DOCUMENT SECTION →

SECURITIES AND EXCHANGE COMMISSION

Washington, D.C. 20549

 

 

 

FORM 8-K

 

 

 

CURRENT REPORT

Pursuant to Section 13 or 15(d) of the Securities Exchange Act of 1934

 

Date of Report (Date of earliest event reported): June 30, 2015 (June 26, 2015)

 

 

 

MAJESCO

(Exact name of registrant as specified in its charter)

 

 

 

California 001-37466 77-0309142
(State or Other Jurisdiction (Commission (I.R.S. Employer
of Incorporation) File Number) Identification No.)

 

5 Penn Plaza, 14th Floor

New York, NY 10001

(Address of Principal Executive Office) (Zip Code)

 

(646) 731-1000

(Registrant’s telephone number, including area code)

 

N/A

(Former name or former address, if changed since last report)

 

Check the appropriate box below if the Form 8-K filing is intended to simultaneously satisfy the filing obligation of the registrant under any of the following provisions:

 

¨ Written communications pursuant to Rule 425 under the Securities Act (17 CFR 230.425)

 

¨ Soliciting material pursuant to Rule 14a-12 under the Exchange Act (17 CFR 240.14a-12)

 

¨ Pre-commencement communications pursuant to Rule 14d-2(b) under the Exchange Act (17 CFR 240.14d-2(b))

 

¨ Pre-commencement communications pursuant to Rule 13e-4(c) under the Exchange Act (17 CFR 240.13e-4(c))

 

 

 

 
 

  

Item 2.01. Completion of Acquisition or Disposition of Assets.

 

On June 26, 2015, Majesco, a California corporation (“Majesco”), and Cover-All Technologies Inc., a Delaware corporation (“Cover-All”), completed the transactions contemplated by that certain Agreement and Plan of Merger entered into on December 14, 2014 and amended on February 18, 2015 (the “Merger Agreement”) and Cover-All merged with and into Majesco, with Majesco surviving the merger (the “Merger”).

 

Pursuant to the terms of the Merger Agreement, at the effective time of the Merger on June 26, 2015 (the “Effective Time”), each share of common stock of Cover-All, par value $0.01 per share (“Cover-All common stock”), issued and outstanding immediately prior to the Effective Time (other than treasury shares) was automatically cancelled and extinguished and converted into the right to receive the number of shares of common stock of Majesco, par value $0.002 per share (“Majesco common stock”), multiplied by the Exchange Ratio. The “Exchange Ratio” is 0.21641, which is the exchange ratio that results in a number of shares of Majesco common stock such that, at the Effective Time, holders of the issued and outstanding Cover-All common stock and outstanding options and restricted stock units and other equity awards of Cover-All in the aggregate held approximately 16.5% of the total capitalization of Majesco. The issuance of Majesco common stock in connection with the Merger, as described above, was registered under the Securities Act of 1933, as amended, pursuant to the joint proxy statement/prospectus on Form S-4 (File No. 333-202180) (the “Joint Proxy Statement/Prospectus”), filed with the Securities and Exchange Commission and declared effective on May 13, 2015.

YOUR GOAL →
Use the Form 8-K on the Majesco merger to answer these questions.
1. What telephone number is given for the registrant?
2. On what date was the Merger Agreement amended?
3. What figure is given for the "Exchange Ratio"?

RECORD EXTRACTS →
Lattice="-10.8755 10.8755 10.8755 10.8755 -10.8755 10.8755 10.8755 10.8755 -10.8755" pbc="T T T"
Si 9.524 9.515 -9.516
Si 10.879 8.155 -8.155
Si 9.52 6.796 -6.796
Si 9.514 12.233 -6.798
Si 5.445 5.43 -5.428
Si 10.879 5.435 -5.433
Si 8.148 8.148 -5.445
Si 10.872 10.872 -5.441
Si 8.151 13.589 -5.443
Si 4.079 4.077 -4.074
Si 9.517 4.077 -4.076
Si 14.955 4.083 -4.079
Si 6.798 6.796 -4.074
Si 12.235 6.799 -4.078
Si 4.077 9.515 -4.07
Si 9.509 9.518 -4.085
Si 6.795 12.233 -4.08
Si 5.44 2.715 -2.715
Si 10.882 2.718 -2.712
Si 16.321 2.728 -2.726
Si 2.72 5.436 -2.715
Si 8.16 5.435 -2.715
Si 13.596 5.442 -2.72
Si 5.439 8.155 -2.715
Si 10.87 8.155 -2.723
Si 2.717 10.877 -2.715
Si 8.152 10.872 -2.721
Si 5.434 13.59 -2.721
Si 4.076 1.36 -1.359
Si 14.956 1.379 -1.361
Si 1.359 4.078 -1.357
Si 6.803 4.072 -1.361
Si 12.235 4.086 -1.358
Si 4.08 6.795 -1.358
Si 9.515 6.799 -1.359
Si 1.356 9.519 -1.358
Si 6.797 9.516 -1.358
Si 12.232 9.515 -1.362
Si 4.077 12.235 -1.358
Si 9.514 12.231 -1.361
Si 1.36 14.953 -1.359
Si 6.792 14.952 -1.361
Si 4.076 17.67 -1.362
Si 0.003 0.001 -0.001
Si 5.433 0.001 0.002
Si 10.889 -0.014 0.032
Si 2.718 2.719 0
Si 8.164 2.711 0.009
Si 13.594 2.73 0
Si 19.024 2.711 -0.008
Si 5.442 5.433 0.002
Si 10.874 5.442 0.002
Si 2.718 8.157 0
Si 8.156 8.157 0
Si 5.442 10.88 -0.001
Si 10.874 10.872 -0.001
Si 2.718 13.594 0
Si 0.003 16.312 0.002
Si 5.433 16.312 -0.001
Si 4.076 -1.357 1.362
Si 9.496 -1.357 1.362
Si 14.976 -1.337 1.382
Si 1.36 1.36 1.36
Si 6.792 1.361 1.361
Si 12.232 1.379 1.362
Si 17.663 1.35 1.368
Si 4.077 4.078 1.358
Si 9.514 4.083 1.361
Si 14.953 4.086 1.359
Si 1.356 6.795 1.358
Si 6.797 6.797 1.358
Si 12.232 6.799 1.362
Si -1.36 9.516 1.358
Si 4.08 9.519 1.358
Si 9.515 9.514 1.359
Si 1.359 12.235 1.358
Si 6.803 12.242 1.361
Si -1.356 14.953 1.361
Si 4.076 14.953 1.359
Si 1.36 17.67 1.362
Si 5.433 -2.717 2.721
Si 10.889 -2.687 2.706
Si 2.717 0.005 2.724
Si 8.147 0.008 2.727
Si 13.562 -0.015 2.705
Si 19.031 -0.007 2.712
Si -0.003 2.715 2.716
Si 5.434 2.723 2.722
Si 10.867 2.728 2.727
Si 16.306 2.718 2.712
Si 2.717 5.436 2.715
Si 8.152 5.441 2.722
Si 13.592 5.442 2.721
Si -0.002 8.155 2.715
Si 5.439 8.158 2.715
Si 10.87 8.158 2.724
Si -2.715 10.872 2.722
Si 2.72 10.877 2.715
Si 8.16 10.878 2.716
Si 0.003 13.59 2.722
Si 5.44 13.598 2.716
Si -2.71 16.305 2.727
Si 2.72 16.309 2.724
Si 4.076 -4.078 4.079
Si 14.956 -4.081 4.099
Si 1.36 -1.36 4.079
Si 6.792 -1.358 4.08
Si 12.232 -1.357 4.099
Si 17.663 -1.351 4.07
Si 4.079 1.366 4.085
Si 9.512 1.363 4.082
Si 14.962 1.35 4.07
Si 1.357 4.077 4.074
Si 6.795 4.08 4.08
Si 12.233 4.083 4.08
Si 17.671 4.077 4.077
Si -1.361 6.796 4.074
Si 4.077 6.798 4.071
Si 9.509 6.796 4.085
Si -4.072 9.518 4.085
Si 1.36 9.515 4.071
Si 6.798 9.517 4.074
Si -1.359 12.233 4.08
Si 4.079 12.236 4.074
Si 1.357 14.947 4.085
Si -4.075 14.95 4.082
Si 5.44 -5.434 5.434
Si 10.882 -5.431 5.437
Si 2.718 -2.719 5.438
Si 8.164 -2.71 5.431
Si 13.594 -2.719 5.449
Si 5.434 0.003 5.442
Si 10.867 0.008 5.447
Si 16.306 -0.007 5.437
Si 2.71 2.727 5.446
Si 8.151 2.724 5.443
Si 13.585 2.711 5.43
Si -0.008 5.43 5.429
Si 5.43 5.445 5.439
Si 10.872 5.441 5.442
Si 16.309 5.435 5.434
Si -2.712 8.148 5.446
Si 2.718 8.157 5.427
Si 8.148 8.165 5.446
Si -5.435 10.872 5.442
Si 0.006 10.869 5.439
Si 5.445 10.883 5.429
Si -2.714 13.589 5.443
Si 2.727 13.587 5.446
Si 9.517 -6.796 6.796
Si 6.803 -4.08 6.791
Si 12.235 -4.078 6.806
Si 4.077 -1.361 6.797
Si 9.514 -1.358 6.802
Si 1.357 1.355 6.796
Si 6.795 1.361 6.799
Si 12.233 1.361 6.802
Si -1.364 4.075 6.794
Si 4.086 4.087 6.807
Si 9.514 4.08 6.799
Si 14.955 4.072 6.791
Si -4.083 6.796 6.796
Si 1.357 6.795 6.778
Si 6.788 6.789 6.806
Si 12.236 6.797 6.797
Si -6.799 9.516 6.797
Si -1.351 9.524 6.806
Si 4.08 9.518 6.778
Si 9.52 9.517 6.796
Si -4.077 12.233 6.799
Si 1.35 12.226 6.806
Si 6.8 12.239 6.794
Si -0.008 2.71 8.149
Si -2.729 5.43 8.149
Si 8.165 10.883 8.149
Si 10.879 -8.153 8.154
Si 8.16 -5.434 8.154
Si 5.442 -2.717 8.152
Si 10.874 -2.717 8.161
Si 2.717 -0.004 8.156
Si 8.152 0.003 8.161
Si 5.43 2.72 8.164
Si 10.872 2.723 8.161
Si 8.155 5.445 8.164
Si 13.592 5.433 8.152
Si 2.686 5.452 8.171
Si 0.014 8.125 8.171
Si -5.442 8.155 8.156
Si 5.424 8.189 8.171
Si 10.879 8.158 8.156
Si -2.719 10.869 8.164
Si 2.75 10.862 8.171
Si 9.52 -9.515 9.515
Si 6.798 -6.793 9.515
Si 4.08 -4.077 9.514
Si 9.515 -4.078 9.518
Si 6.797 -1.361 9.517
Si 4.077 1.351 9.517
Si 9.509 1.366 9.515
Si 1.357 4.058 9.514
Si 6.788 4.087 9.508
Si -1.38 6.795 9.514
Si 4.103 6.773 9.492
Si 9.524 6.798 9.517
Si -9.515 9.519 9.514
Si -4.087 9.515 9.517
Si 1.334 9.541 9.492
Si 6.817 9.518 9.514
Si -1.351 12.226 9.508
Si 0.013 5.452 10.844
Si 5.423 10.861 10.844
Si 5.439 -5.434 10.874
Si 10.87 -5.443 10.874
Si 2.718 -2.719 10.876
Si 8.156 -2.719 10.876
Si 5.439 -0.004 10.878
Si 10.87 0.005 10.878
Si -2.712 2.726 10.867
Si 2.718 2.708 10.876
Si 8.148 2.727 10.885
Si 5.423 5.452 10.908
Si -8.157 8.157 10.876
Si -2.73 8.157 10.876
Si 8.167 8.157 10.876
Si 9.509 -6.804 12.237
Si 6.797 -4.077 12.235
Si 4.08 -1.361 12.238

FINISHED TASK →
1. The registrant's telephone number is (646) 731-1000.
2. The Merger Agreement was amended on February 18, 2015.
3. The Exchange Ratio is 0.21641.